_Document text_:
This protocol requires participants to have recorded their whole transaction content before asserting their ability to commit. Of course this has to be in a special local transaction log structure to be able to recover from various kinds of failures.

Why is Two-Phase Commit (2PC) blocking?

Can anyone let me know, why 2PC is blocking when coordinator fails? Is it because the cohorts don't employ timeout concept in 2PC?
Good reference: Analysis and Verification of Two-Phase Commit & Three-Phase Commit Protocols, by Muhammad Atif,
The two-phase is blocking protocol because when the participants enter the prepared phase they have to wait for the coordinator to decide what is the next step of processing. When coordinator fails they have to wait till it's resurrected.
It's not possible to start another coordinator to reach a result. Participants are not permitted to change their state until they're commanded to do so.
I can understand you compare 3PC vs. 2PC. Thus 3PC protocol (as I understand it) is a family of the protocols where few of them exists. The 3PC addresses the issue of blocking nature of 2PC.
The main point is consistently finishing the transaction (commit or rollback) only with knowledge of "the environment". It's expected that a new coordinator (backup) is started (probably selected on from participants) and transaction could be finished. There is way to include timeouts to abort the participant after some time. Even that the newly started coordinator should be capable to consistently finish the whole transaction (probably by rollback in such case).
2PC doesn't always block when Coordinator fails, a system using 2PC only blocks when Coordinator fails whenever anyone read out a prepared(in-doubt) resource.
If the commit message(of phase 2) to Participant lost, the Participant's resource stays at prepared state, it must refer to Coordinator to check out what exact state the resource is. A Participant could not determine the exact state of a prepared resource itself.

What problems can two-phase commits cause?

Recently I've read multiple times that two-phase commits are bad, but always as a side note. So there was never a good explanation with it.
For example in CQRS Journey Chapter 5:
Second, we're trying to avoid two-phase commits because they always
cause problems in the long run.
Or in Implementing Domain-Driven Design on page 563:
The second ReadRecorts() is used by the infrastructure to replicate
events, to publish them without the need for two-phase commit, ...
I thought two-phase commits are implemented to ensure consistency among multiple database servers.
What problems can occur when using two-phase commits? Why is it better to avoid them?
The biggest problem is scalability due to the blocking nature of the 2 phase commit protocol.
2PC requires a careful coordination between the participating parties: In particular, each party has to acknowledge the prepare phase and the commit. Once a party has acknowledged that it is ready to commit, it has to block until the transaction coordinator sends the commit or rollback message. If either of the parties is over a network, the network latency causes a bottleneck for the communication between the nodes.
Furthermore, once a party has acknowledged that it is ready to commit, it must actually be able to commit the transaction afterwards even if it crashed inbetween. This requires checkpointing to persistence storage (even when the transaction is rolled back afterwards) and also possibly limits the throughput.

Two phase commit

I believe most of people know what 2PC (two-phase commit protocol) is and how to use it in Java or most of modern languages. Basically, it is used to make sure the transactions are in sync when you have 2 or more DBs.

_Directions_: Using the text on two-phase commit, explain why participants must record their whole transaction content in a special local transaction log before asserting their ability to commit. Keep the explanation to one or two sentences.

_Information given_:
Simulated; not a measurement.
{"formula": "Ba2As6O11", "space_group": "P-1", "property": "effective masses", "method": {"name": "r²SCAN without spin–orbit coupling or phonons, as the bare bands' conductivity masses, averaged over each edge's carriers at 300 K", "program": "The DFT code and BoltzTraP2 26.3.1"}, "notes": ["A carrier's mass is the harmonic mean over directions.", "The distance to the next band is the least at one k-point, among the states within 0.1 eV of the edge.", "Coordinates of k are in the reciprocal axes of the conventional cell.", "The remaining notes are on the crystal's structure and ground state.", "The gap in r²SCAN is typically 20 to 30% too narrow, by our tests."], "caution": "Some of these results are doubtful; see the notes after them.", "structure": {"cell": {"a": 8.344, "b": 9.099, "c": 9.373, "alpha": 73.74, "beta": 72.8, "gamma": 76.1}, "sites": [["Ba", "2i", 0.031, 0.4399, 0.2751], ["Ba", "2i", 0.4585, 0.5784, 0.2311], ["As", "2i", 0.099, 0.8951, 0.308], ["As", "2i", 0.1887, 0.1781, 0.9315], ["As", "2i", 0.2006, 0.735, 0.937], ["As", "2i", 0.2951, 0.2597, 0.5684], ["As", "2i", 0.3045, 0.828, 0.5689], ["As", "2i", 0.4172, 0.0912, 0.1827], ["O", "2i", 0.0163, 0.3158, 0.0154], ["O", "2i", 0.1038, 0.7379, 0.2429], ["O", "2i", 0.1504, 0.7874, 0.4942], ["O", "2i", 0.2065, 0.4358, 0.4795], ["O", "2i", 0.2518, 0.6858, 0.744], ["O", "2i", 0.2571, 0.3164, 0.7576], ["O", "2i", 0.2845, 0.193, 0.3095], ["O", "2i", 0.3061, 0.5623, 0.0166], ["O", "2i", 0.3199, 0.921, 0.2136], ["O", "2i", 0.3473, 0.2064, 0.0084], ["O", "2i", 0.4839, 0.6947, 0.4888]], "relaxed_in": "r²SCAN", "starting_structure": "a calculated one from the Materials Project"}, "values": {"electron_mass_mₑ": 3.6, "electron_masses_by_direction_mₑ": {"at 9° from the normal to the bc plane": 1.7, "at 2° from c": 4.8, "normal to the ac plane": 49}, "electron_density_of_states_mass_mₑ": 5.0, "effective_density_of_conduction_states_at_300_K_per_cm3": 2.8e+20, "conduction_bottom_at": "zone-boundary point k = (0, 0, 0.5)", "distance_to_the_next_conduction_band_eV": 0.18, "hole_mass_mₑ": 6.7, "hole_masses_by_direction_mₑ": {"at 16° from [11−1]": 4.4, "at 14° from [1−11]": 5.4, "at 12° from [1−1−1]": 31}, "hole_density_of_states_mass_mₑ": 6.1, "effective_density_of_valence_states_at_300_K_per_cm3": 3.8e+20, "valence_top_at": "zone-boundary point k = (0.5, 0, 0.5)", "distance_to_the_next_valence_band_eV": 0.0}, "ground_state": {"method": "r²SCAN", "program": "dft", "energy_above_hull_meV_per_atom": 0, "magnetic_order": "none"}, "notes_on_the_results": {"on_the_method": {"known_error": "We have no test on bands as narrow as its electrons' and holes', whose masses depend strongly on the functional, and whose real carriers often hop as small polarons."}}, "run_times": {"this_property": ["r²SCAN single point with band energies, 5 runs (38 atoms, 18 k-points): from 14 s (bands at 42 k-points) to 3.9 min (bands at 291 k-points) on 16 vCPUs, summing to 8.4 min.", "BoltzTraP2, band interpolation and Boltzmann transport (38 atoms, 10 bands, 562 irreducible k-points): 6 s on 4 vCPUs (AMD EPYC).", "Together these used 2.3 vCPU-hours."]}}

---

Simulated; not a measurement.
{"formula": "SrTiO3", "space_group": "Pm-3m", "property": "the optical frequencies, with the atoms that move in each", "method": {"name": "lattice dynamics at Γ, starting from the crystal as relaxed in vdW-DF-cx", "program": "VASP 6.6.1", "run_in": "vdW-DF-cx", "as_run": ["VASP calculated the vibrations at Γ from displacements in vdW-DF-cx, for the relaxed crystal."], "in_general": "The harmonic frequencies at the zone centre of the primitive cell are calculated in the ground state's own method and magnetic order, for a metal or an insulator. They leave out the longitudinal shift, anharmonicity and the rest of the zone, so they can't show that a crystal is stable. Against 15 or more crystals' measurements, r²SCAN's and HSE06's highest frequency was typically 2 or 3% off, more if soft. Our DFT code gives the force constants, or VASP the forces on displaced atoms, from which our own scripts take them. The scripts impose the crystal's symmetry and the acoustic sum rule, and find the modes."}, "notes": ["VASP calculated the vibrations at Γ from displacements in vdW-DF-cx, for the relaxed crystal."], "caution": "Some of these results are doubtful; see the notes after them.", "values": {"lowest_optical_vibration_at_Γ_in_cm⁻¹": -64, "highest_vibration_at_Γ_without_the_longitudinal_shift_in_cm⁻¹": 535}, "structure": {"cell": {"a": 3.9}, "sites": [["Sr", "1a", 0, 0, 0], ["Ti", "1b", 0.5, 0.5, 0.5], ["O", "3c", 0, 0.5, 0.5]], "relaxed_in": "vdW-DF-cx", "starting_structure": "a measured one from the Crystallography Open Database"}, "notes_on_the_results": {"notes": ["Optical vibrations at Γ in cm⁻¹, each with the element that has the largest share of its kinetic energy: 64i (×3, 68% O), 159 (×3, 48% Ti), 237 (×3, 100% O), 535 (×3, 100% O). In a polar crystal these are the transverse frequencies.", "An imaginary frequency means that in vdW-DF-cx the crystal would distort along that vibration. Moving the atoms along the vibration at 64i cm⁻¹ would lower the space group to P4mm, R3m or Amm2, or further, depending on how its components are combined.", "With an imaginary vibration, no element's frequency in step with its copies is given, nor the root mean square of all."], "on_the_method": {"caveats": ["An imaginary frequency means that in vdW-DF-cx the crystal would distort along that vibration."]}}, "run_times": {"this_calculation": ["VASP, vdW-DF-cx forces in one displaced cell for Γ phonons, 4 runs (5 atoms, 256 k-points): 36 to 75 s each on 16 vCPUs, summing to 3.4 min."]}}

_Exercise response_: The content has to be recorded in a special local transaction log structure so that it is possible to recover from various kinds of failures.